Retrieve the i-th token in the provided span.

Source code in src/limes/parsers/spacy_parser.py
def __getitem__(self, i: int) -> SpacyTokenAdapter:
    """Retrieve the i-th token in the provided span."""
    return SpacyTokenAdapter(self._span[i])

Bases: TokenProtocol

A token in a text. The token contains both of its string literal (i.e. the word) as well as its metadata (e.g. its part of speech, its position in the sentence etc.). The TokenAdapter wraps around a spaCy Token object to only expose attributes that adhere to the

Source code in src/limes/parsers/spacy_parser.py
class SpacyTokenAdapter(TokenProtocol):
    """
    A token in a text. The token contains both of its string literal (i.e. the
    word) as well as its metadata (e.g. its part of speech, its position in the
    sentence etc.).
    The TokenAdapter wraps around a spaCy Token object to only expose
    attributes that adhere to the
    """

    def __init__(self, token: SpacyToken):
        self._token = token

    def __repr__(self) -> str:
        return f"SpacyToken({str(self)})"
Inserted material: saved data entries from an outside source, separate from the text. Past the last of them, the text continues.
Relaxed structures from a DFT study of one NH3 molecule in organosilicate glass (SiCOH) with CH2 as a quarter of its bridges (modelled as Si32C16O48H32)

They can include metastable forms, forms that only their symmetry keeps from distorting, and reference structures, such as a clean host or a free molecule. Many lattices were held, and may come from another functional. Learned potentials proposed many of the starting structures, and made any amorphous part.

A cell of the film with one added NH3 (16 C, 35 H, 1 N, 48 O and 32 Si atoms), relaxed in r2SCAN+rVV10:
132
Lattice="11.8382 0.1619 0.2626 0.1612 11.999 0.07 0.2624 0.0721 12.0268" pbc="T T T"
C 9.429 9.139 0.281
O 8.116 4.064 0.475
O 4.815 1.428 0.819
H 9.837 10.038 0.765
H 1.406 0.957 0.879
O 8.366 6.609 0.944
O 2.376 9.833 0.996
H 7.445 11.511 1.048
H 4.14 3.842 1.387
Si 8.535 8.107 1.579
Si 5.902 9.683 1.554
H 7.302 2.472 1.721
Si 8.086 5.173 1.663
C 6.704 11.326 1.835
O 7.038 8.606 1.978
Si 5.628 0.885 2.139
H 1.17 4.909 2.154
H 10.343 4.88 2.429
O 6.635 5.11 2.376
C 4.107 4.046 2.465
H 2.493 7.37 2.487
O 4.589 9.512 2.488
Si 2.972 9.675 2.49
C 6.718 2.271 2.627
H 3.944 5.134 2.561
H 7.296 11.144 2.749
H 0.266 3.515 2.757
O 2.324 1.703 2.915
H 10.553 8.319 2.949
C 1.063 4.225 3.006
C 9.383 4.965 2.962
Si 5.851 3.851 3.13
H 1.103 8.284 3.057
C 9.514 8.038 3.171
C 2.191 8.177 3.172
Si 2.646 3.285 3.285
O 2.565 11.04 3.27
O 4.609 0.545 3.385
H 7.435 1.976 3.399
H 9.272 4.026 3.522
Si 3.018 0.444 3.716
H 11.624 1.497 3.806
H 9.128 8.821 3.839
Si 9.648 6.422 4.106
N 10.831 1.658 4.428
Si 0.632 5.176 4.521
O 11.199 6.33 4.626
H 10.648 0.767 4.889
O 3.017 3.302 4.883
O 1.912 6.073 4.945
Si 2.471 7.588 4.877
C 6.053 4.099 4.979
H 7.032 4.604 5.044
H 6.851 0.743 5.121
H 11.158 2.305 5.148
H 5.314 4.844 5.316
O 4.047 7.543 5.274
O 8.688 6.388 5.44
C 2.662 0.593 5.503
H 1.583 0.422 5.626
H 8.228 1.753 5.567
O 0.327 4.127 5.738
C 7.274 1.348 5.936
O 1.701 8.55 5.924
H 9.011 10.703 5.863
Si 3.123 2.252 6.126
O 6.506 7.631 6.142
H 3.33 11.79 6.113
Si 6.141 2.776 6.292
Si 4.976 7.964 6.519
O 4.641 2.247 6.683
Si 7.896 7.018 6.705
O 4.772 9.535 6.839
C 9.144 10.987 6.919
H 10.029 11.648 6.937
Si 0.975 3.986 7.215
Si 7.591 0.15 7.312
O 2.103 2.828 7.259
Si 0.923 8.922 7.279
O 11.178 9.037 7.251
O 8.724 8.208 7.406
O 6.763 3.43 7.653
O 1.65 5.386 7.679
C 5.44 0.223 16.363
C 10.679 0.196 16.388
C 0.627 3.195 16.363
C 5.865 3.164 16.389
C 1.051 6.137 16.388
C 9.107 6.164 16.366
C -3.763 9.107 16.388
C 4.294 9.138 16.362
C 13.205 0.097 16.574
C 8.392 3.069 16.574
C 3.578 6.04 16.574
C -1.236 9.011 16.574
C 1.81 2.624 17.049
C 5.477 8.568 17.049
C 0.663 11.539 17.049
H 4.691 0.621 17.055
H -0.123 3.594 17.055
C 10.293 5.597 17.051
H 8.358 6.562 17.06
H 3.544 9.537 17.054
C 10.275 0.141 17.819
C 5.462 3.107 17.82
C 0.648 6.081 17.819
C -4.166 9.051 17.819
H 9.191 0.194 17.919
H 4.378 3.157 17.921
H -0.436 6.134 17.92
H 8.045 9.101 17.92
C 8.555 2.865 18.043
C 3.741 5.83 18.042
C -1.073 8.804 18.042
C -5.89 11.771 18.042
H 5.798 2.164 18.276
H 9.615 2.774 18.293
H 0.981 5.136 18.275
H 4.8 5.737 18.292
H -3.831 8.107 18.276
H -0.014 8.71 18.292
H 4.646 11.081 18.276
H -4.83 11.678 18.292
H 10.758 0.959 18.373
H 8.013 1.964 18.371
C 1.807 2.467 18.42
H 5.944 3.926 18.375
H 3.197 4.927 18.366
C 10.296 5.445 18.422
H 1.132 6.899 18.374
H -1.617 7.902 18.368
C 5.474 8.412 18.42
H -3.684 9.87 18.373
H 6.862 10.869 18.365
C 0.662 11.384 18.42
H -0.352 0.741 18.59
H 8.131 3.722 18.588
H 3.316 6.684 18.59
H -1.497 9.66 18.589
O 3.506 0.843 18.874
H 0.935 2.9 18.918
O -1.31 3.812 18.874
H 9.427 5.88 18.924
O 7.175 6.791 18.878
H 4.601 8.845 18.918
O 2.359 9.758 18.874
H -0.209 11.817 18.92
C 2.673 1.678 19.268
C -2.126 4.662 19.27
C 6.34 7.625 19.27
C 1.531 10.597 19.268
C 2.436 1.848 20.762
C -2.325 4.87 20.764
C 6.103 7.798 20.764
C 1.304 10.776 20.763
H 1.449 1.435 21.031
H 2.423 2.911 21.048
H -2.203 5.932 21.032
H 5.109 7.4 21.031
H 6.105 8.861 21.048
H 0.309 10.389 21.038
H 1.317 11.841 21.043
H 9.945 4.588 21.053
H 3.211 1.313 21.325
H -1.608 4.259 21.324
H 6.869 7.254 21.328
H 2.069 10.228 21.324
Relaxed structures from a DFT study of an ordered monolayer of the thiol C18H38S (R-SH → RS* + H*, R = octadecyl, H* on a surface anion) on bare wurtzite ZnO(10-10)

They can include metastable forms, forms that only their symmetry keeps from distorting, and reference structures, such as a clean host or a free molecule. Many lattices were held, and may come from another functional. Learned potentials proposed many of the starting structures, and made any amorphous part.

A slab (54 C, 114 H, 32 O, 3 S and 32 Zn atoms), relaxed in rev-vdW-DF2 with the first 32 atoms held:
235
Lattice="12.9026 0 0 0 5.1962 0 0 0 54" pbc="T T F"
O 1.611 1.972 1
O 4.837 1.972 1
O 8.062 1.972 1
O 11.288 1.972 1
Zn 1.607 0.163 1.344
Zn 4.833 0.163 1.344
Zn 8.059 0.163 1.344
Zn 11.284 0.163 1.344
Zn 3.224 2.578 1.815
Zn 6.45 2.578 1.815
Zn 9.675 2.578 1.815
Zn 12.901 2.578 1.815
O 3.22 4.541 1.964
O 6.446 4.541 1.964
O 9.671 4.541 1.964
O 12.897 4.541 1.964
O 0.003 1.941 3.765
O 3.228 1.941 3.765
O 6.454 1.941 3.765
O 9.68 1.941 3.765
Zn -0.001 5.179 3.878
Zn 3.225 5.179 3.878
Zn 6.45 5.179 3.878
Zn 9.676 5.179 3.878
Zn 1.616 2.556 4.675
Zn 4.841 2.556 4.675
Zn 8.067 2.556 4.675
Zn 11.293 2.556 4.675
O 1.612 4.53 4.758
O 4.838 4.53 4.758
O 8.064 4.53 4.758
O 11.289 4.53 4.758
O 1.606 1.936 6.615
O 4.824 1.932 6.556
O 8.067 1.957 6.589
O 11.314 1.956 6.628
Zn 4.813 5.157 6.641
Zn 8.058 5.177 6.63
Zn 11.329 5.165 6.647
Zn 1.619 5.142 6.668
Zn 6.417 2.541 7.532
Zn 3.239 2.513 7.612
Zn 9.681 2.553 7.565
O 3.243 4.507 7.614
O 6.454 4.533 7.589
O 9.676 4.545 7.581
O 12.9 4.525 7.636
Zn 0.029 2.527 7.677
Zn 6.389 0.007 9.406
Zn 9.721 0.001 9.405
O 6.369 1.953 9.393
O 3.332 1.88 9.461
O 9.611 1.966 9.483
Zn 0.126 5.115 9.547
Zn 3.138 5.123 9.51
O 0.04 1.918 9.602
O 11.279 4.421 10.383
O 8.069 4.541 10.417
Zn 7.985 2.479 10.462
O 1.642 4.447 10.467
O 4.884 4.455 10.508
Zn 11.282 2.415 10.596
Zn 1.731 2.507 10.583
Zn 4.82 2.37 10.779
H 8.076 4.909 11.33
H 11.204 4.91 11.271
H 4.874 4.867 11.399
S 6.801 1.824 12.314
S 10.729 1.311 12.505
S 3.063 2.373 12.543
H 3.107 5.126 12.726
H 0.211 1.645 12.909
H 6.448 4.145 12.95
C 3.042 0.759 13.446
C 12.23 1.49 13.549
C 6.77 3.238 13.49
H 8.872 3.775 13.457
H 2.041 0.682 13.906
H 11.836 3.562 13.991
H 12.373 0.533 14.078
H 5.122 0.754 14.056
H 5.975 3.002 14.217
C 8.099 3.483 14.193
C 4.126 0.658 14.525
C 12.069 2.63 14.542
H 8.461 2.541 14.643
H 7.624 0.31 14.787
H 1.261 3.127 14.758
H 4.081 4.827 14.938
H 11.19 2.428 15.183
H 3.878 2.684 15.234
C 7.963 4.568 15.265
H 10.04 5.169 15.32
C 0.412 2.826 15.403
C 3.997 1.672 15.666
H 0.7 1.857 15.857
H 7.167 4.279 15.98
C 9.262 4.826 16.029
H 6.124 1.837 16.066
H 12.8 4.819 16.077
H 3.064 1.479 16.23
C 0.212 3.851 16.514
H 9.634 3.873 16.455
C 5.186 1.679 16.634
H 8.759 1.617 16.727
H 2.299 4.383 16.709
H 5.294 0.683 17.106
C 9.098 0.653 17.153
H 12.277 3.532 17.164
H 4.872 3.73 17.237
H 11.187 1.211 17.3
C 1.463 4.059 17.361
C 5.07 2.753 17.721
H 8.283 0.325 17.83
H 1.779 3.088 17.791
C 10.37 0.88 17.971
H 7.19 3.117 17.988
H 0.979 0.852 18.06
H 4.181 2.549 18.348
H 10.707 5.112 18.399
C 1.272 5.068 18.487
C 6.307 2.881 18.615
H 3.372 0.343 18.713
H 9.873 2.868 18.668
H 6.529 1.903 19.084
C 10.191 1.898 19.098
H 0.422 4.754 19.124
H 5.898 4.915 19.235
H 12.286 2.42 19.286
C 2.517 0.045 19.352
C 6.161 3.947 19.706
H 9.358 1.576 19.753
H 2.799 4.262 19.788
C 11.45 2.104 19.941
H 8.268 4.412 19.918
H 2.063 2.045 20.037
H 11.763 1.134 20.376
H 5.303 3.691 20.357
C 2.337 1.063 20.473
C 7.415 4.13 20.566
H 10.966 4.098 20.629
H 4.44 1.514 20.714
H 7.695 3.16 21.02
H 1.476 0.767 21.104
C 11.269 3.125 21.063
H 6.961 0.949 21.217
C 3.578 1.225 21.347
H 0.464 3.627 21.269
H 10.427 2.813 21.712
C 7.251 5.178 21.671
H 3.848 0.245 21.788
H 9.352 0.476 21.872
C 12.523 3.319 21.917
H 3.122 3.228 22.021
H 6.405 4.892 22.326
H 12.822 2.347 22.356
C 8.507 0.18 22.524
C 3.398 2.25 22.463
H 12.047 0.122 22.597
H 5.498 2.715 22.701
C 12.342 4.344 23.036
H 8.802 4.408 22.974
H 2.538 1.957 23.097
H 8.038 2.189 23.183
C 4.639 2.422 23.336
H 1.537 4.84 23.258
C 8.333 1.221 23.633
H 11.493 4.04 23.679
H 4.916 1.445 23.779
H 10.432 1.72 23.842
C 0.686 4.534 23.9
H 4.157 4.421 24.005
H 7.486 0.926 24.284
H 0.98 3.561 24.341
C 4.454 3.45 24.45
C 9.584 1.421 24.49
H 0.208 1.337 24.575
H 6.548 3.952 24.662
H 9.881 0.453 24.939
C 0.498 0.364 25.017
H 3.605 3.146 25.094
H 9.113 3.429 25.151
H 2.594 0.857 25.261
C 5.701 3.647 25.309
C 9.403 2.459 25.6
H 12.545 0.06 25.652
H 6 2.677 25.752
H 11.5 2.959 25.831
C 1.736 0.554 25.893
H 5.201 0.447 25.978
H 8.55 2.163 26.242
H 2.023 4.778 26.34
C 5.515 4.677 26.421
C 10.647 2.654 26.469
H 7.602 0.014 26.605
H 1.256 2.557 26.551
H 10.94 1.683 26.913
C 1.534 1.584 27.004
H 4.677 4.365 27.076
H 10.166 4.656 27.137
H 3.63 2.058 27.283
C 6.771 4.89 27.264
H 0.665 1.288 27.624
C 10.452 3.683 27.584
H 7.091 3.921 27.695
H 12.547 4.175 27.84
C 2.756 1.776 27.903
H 6.254 1.678 27.956
H 9.595 3.382 28.215
C 6.592 0.715 28.387
H 3.023 0.811 28.376
H 8.677 1.259 28.52
H 2.281 3.793 28.508
C 11.685 3.875 28.468
H 11.968 2.905 28.921
C 2.542 2.831 28.988
H 5.776 0.386 29.06
H 11.201 0.681 29.123
C 7.865 0.943 29.202
H 4.645 3.32 29.315
H 1.662 2.553 29.597
C 11.483 4.908 29.578
H 8.197 5.178 29.635
H 0.69 0.2 29.862
H 7.371 2.948 29.909
C 3.756 3.021 29.896
H 10.621 4.608 30.202
C 7.694 1.975 30.315
H 4.008 2.085 30.422
C 12.717 5.093 30.46
H 3.576 3.797 30.658
H 8.635 2.137 30.866
H 6.93 1.653 31.042
H 0.079 4.153 30.974
H 12.554 0.666 31.232

A slab (54 C, 114 H, 32 O, 3 S and 32 Zn atoms), relaxed in rev-vdW-DF2 with the first 32 atoms held:
235
Lattice="12.9026 0 0 0 5.1962 0 0 0 54" pbc="T T F"
O 1.611 1.972 1
O 4.837 1.972 1
O 8.062 1.972 1
O 11.288 1.972 1
Zn 1.607 0.163 1.344
Zn 4.833 0.163 1.344
Zn 8.059 0.163 1.344
Zn 11.284 0.163 1.344
Zn 3.224 2.578 1.815
Zn 6.45 2.578 1.815
Zn 9.675 2.578 1.815
Zn 12.901 2.578 1.815
O 3.22 4.541 1.964
O 6.446 4.541 1.964
O 9.671 4.541 1.964
O 12.897 4.541 1.964
O 0.003 1.941 3.765
O 3.228 1.941 3.765
O 6.454 1.941 3.765
O 9.68 1.941 3.765
Zn -0.001 5.179 3.878
Zn 3.225 5.179 3.878
Zn 6.45 5.179 3.878
Zn 9.676 5.179 3.878
Zn 1.616 2.556 4.675
Zn 4.841 2.556 4.675
Zn 8.067 2.556 4.675
Zn 11.293 2.556 4.675
O 1.612 4.53 4.758
O 4.838 4.53 4.758
O 8.064 4.53 4.758
O 11.289 4.53 4.758
O 4.788 1.933 6.582
O 8.1 1.941 6.568
O 1.613 1.952 6.63
O 11.303 1.957 6.618
Zn 8.061 5.165 6.639
Zn 11.309 5.172 6.632
Zn 4.809 5.146 6.655
Zn 1.625 5.163 6.652
Zn 6.443 2.532 7.487
O 6.455 4.513 7.545
Zn 0.008 2.54 7.636
Zn 9.675 2.54 7.595
O 0 4.536 7.62
O 3.204 4.521 7.635
O 9.693 4.532 7.582
Zn 3.228 2.524 7.67
O 6.486 1.876 9.311
Zn 6.328 5.125 9.433
Zn 9.711 5.187 9.405
O 9.642 1.954 9.507
Zn 3.318 5.114 9.536
Zn 0.03 5.177 9.463
O 3.271 1.917 9.586
O 12.887 1.949 9.558
O 8.093 4.492 10.339
O 1.602 4.429 10.442
O 11.306 4.447 10.425
O 4.86 4.462 10.445
Zn 7.991 2.424 10.511
Zn 4.973 2.525 10.512
Zn 11.282 2.437 10.649
Zn 1.657 2.413 10.667
H 8.092 4.784 11.276
H 1.529 4.931 11.323
H 11.177 4.94 11.3
H 3.763 0.708 12.074
S 10.354 1.347 12.424
S 6.536 2.427 12.359
H 7.686 0.326 12.712
S 1.49 1.354 12.673
H 5.933 0.157 12.998
C 3.235 0.858 13.029
C 6.806 0.802 13.172
H 4.216 4.204 13.499
H 3.73 1.691 13.556
H 2.459 4.104 13.616
C 3.322 4.758 13.846
H 12.253 4.737 13.862
H 12.086 2.034 13.986
C 11.189 1.405 14.066
C 11.553 0.012 14.577
C 7.145 0.961 14.648
H 8.221 4.287 14.592
H 10.646 4.574 14.606
H 8 1.657 14.738
H 10.481 1.899 14.754
H 6.304 1.429 15.193
H 6.618 4.158 15.313
C 7.513 4.807 15.268
C 3.448 4.959 15.357
H 4.501 3.087 15.475
H 4.265 0.484 15.551
H 2.529 0.225 15.767
H 0.381 3.392 15.809
H 0.2 0.713 15.91
C 12.204 0.068 15.964
H 2.858 3.009 16.119
C 3.761 3.648 16.08
H 9.227 3.059 16.513
C 12.596 3.892 16.52
H 9.04 0.382 16.588
H 11.696 3.249 16.577
H 11.514 0.565 16.676
C 8.148 4.924 16.651
C 8.553 3.571 17.229
H 7.45 0.235 17.346
H 7.659 2.923 17.317
H 5.416 1.957 17.432
H 5.221 4.483 17.434
C 4.333 3.822 17.486
H 1.395 2.071 17.791
H 1.256 4.597 17.843
C 0.349 3.965 17.903
C 4.733 2.493 18.123
H 3.604 4.347 18.135
H 3.84 1.845 18.22
H 10.307 1.791 18.441
C 0.718 2.6 18.491
H 10.147 4.309 18.491
H 12.711 1.973 18.56
C 9.247 3.671 18.585
H 12.569 4.488 18.602
C 9.642 2.313 19.159
H 8.741 1.675 19.251
H 8.581 4.192 19.301
H 6.47 0.748 19.377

    def __str__(self) -> str:
        """The text of the token."""
        return self._token.text

    @property
    def text(self) -> str:
        """The text of the token."""
        return self._token.text

    @property
    def morph(self) -> dict[str, str]:
        """The morphological analysis of the string token."""
        return self._token.morph.to_dict()

    @property
    def pos_(self) -> str:
        """
        The part-of-speech tag of the given token (based on the Universal POS
        tagset).
        """
        return self._token.pos_

    @property
    def fine_pos(self) -> str:
        """
        The part-of-speech tag of the given token based on a language-specific
        tagset - if available for the given language.
        """
        return self._token.tag_

    @property
    def dep_(self) -> str:
        """The dependency tag of the given token."""
        return self._token.dep_

    @property
    def lemma_(self) -> str:
        """The lemma of the word contained within the given token."""
        # Added robustness in cases where spacy fails to correctly identify the
        # lemma.
        if self._token.lemma_ == "--":
            return str(self._token).lower()
        return self._token.lemma_.lower()

    @property
    def i(self) -> int:
        """
        The index of the token within the context of the document that contains
        it, where a document can be considered as a list of tokens.
        """
        return self._token.i

    @property
    def head(self) -> "SpacyTokenAdapter":
        """The syntactic parent of the given token."""
        return SpacyTokenAdapter(self._token.head)

    @property
    def is_punct(self) -> bool:
        """Whether or not the given token is punctuation."""
        return self._token.is_punct

    @property
    def children(self) -> Iterable["SpacyTokenAdapter"]:
        """
        All tokens that constitutes descendants of the given token in the
        dependency tree of the document.
        """
        return (SpacyTokenAdapter(c) for c in self._token.children)

    @property
    def ancestors(self) -> Iterable["SpacyTokenAdapter"]:
        """
        All tokens that constitute ancestors of the given token in the
        dependency tree of the document.
        """
        return (SpacyTokenAdapter(c) for c in self._token.ancestors)

    @property
    def subtree(self) -> Iterable["SpacyTokenAdapter"]:
        """
        The given token as well as all its descendants in the dependency tree
        of the given document.
        """
        return (SpacyTokenAdapter(c) for c in self._token.subtree)

text property

The text of the token.

morph property

The morphological analysis of the string token.

pos_ property

The part-of-speech tag of the given token (based on the Universal POS tagset).

fine_pos property

The part-of-speech tag of the given token based on a language-specific tagset - if available for the given language.

dep_ property

The dependency tag of the given token.

lemma_ property

The lemma of the word contained within the given token.

i property

The index of the token within the context of the document that contains it, where a document can be considered as a list of tokens.

head property

The syntactic parent of the given token.

is_punct property

Whether or not the given token is punctuation.

children property

All tokens that constitutes descendants of the given token in the dependency tree of the document.

ancestors property

All tokens that constitute ancestors of the given token in the dependency tree of the document.

subtree property

The given token as well as all its descendants in the dependency tree of the given document.

__str__()

The text of the token.

Source code in src/limes/parsers/spacy_parser.py
def __str__(self) -> str:
    """The text of the token."""
    return self._token.text